01-17-2002, 09:38 AM
Yes, the shingle is all the slate and stone that is piled up along the high tide line. From eons of stormy Atlantic waves. You don’t see that stuff on swimming beaches in Florida of course. Only ones that have a lot of limestone cliffs and that kind of thing. But even on nice beaches there is that line of shell and stones right where the water meets the beach that stays dry.
Anyway, D-Day was a big confusion. Because of the post-storm tides most units landed off course and had no idea where they were exactly. They did not have satellites and cell phones and all that. One part of the beach had no idea what other parts were doing. Communication with the ships off shore was spotty at best.
Some Americans landed at Omaha and had light or no casualties because certain cliffs stuck out and blocked the view of the closest enemy troops, or because the smoke from destroyed ships or vehicles screened their advance. Others 200 yards away were butchered.
Some Americans faced Polish and French conscripts who only stayed in the trenches because a German sergeant was there with a machine pistol at their backs. Other Americans faced crack units of an elite force that had just spent a year fighting in Russia and was in fact on training exercises that morning in full field gear. (Similarly some Airborne units – like the Band of Brothers guys -landed in and around the veteran German paratroops that were also in Normandy on filed maneuvers.)

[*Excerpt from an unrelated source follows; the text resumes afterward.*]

Properties predicted by machine learning for materials that may not exist

When In₄CaSrO₈ (space group R3m) is calculated with ML-r2SCAN meta-GGA, the bulk modulus is 129 GPa.
When Mn₂SrS₄ (space group Fddd) is calculated with ML-r²SCAN+rVV10, the bulk modulus is 46 GPa.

The units that were pinned down thought the whole Invasion had failed, the units that got off the bluffs by noon thought it was the same way for everyone else.
Despite the fact the units at the far right (where Tom Hanks and Co. landed) had some of the worst of it they also were among the few units that actually reached and secured their objectives, which happened to be a particularly strategic point looking over the beach head. Most other units at Omaha did not reach their inland objectives until days later.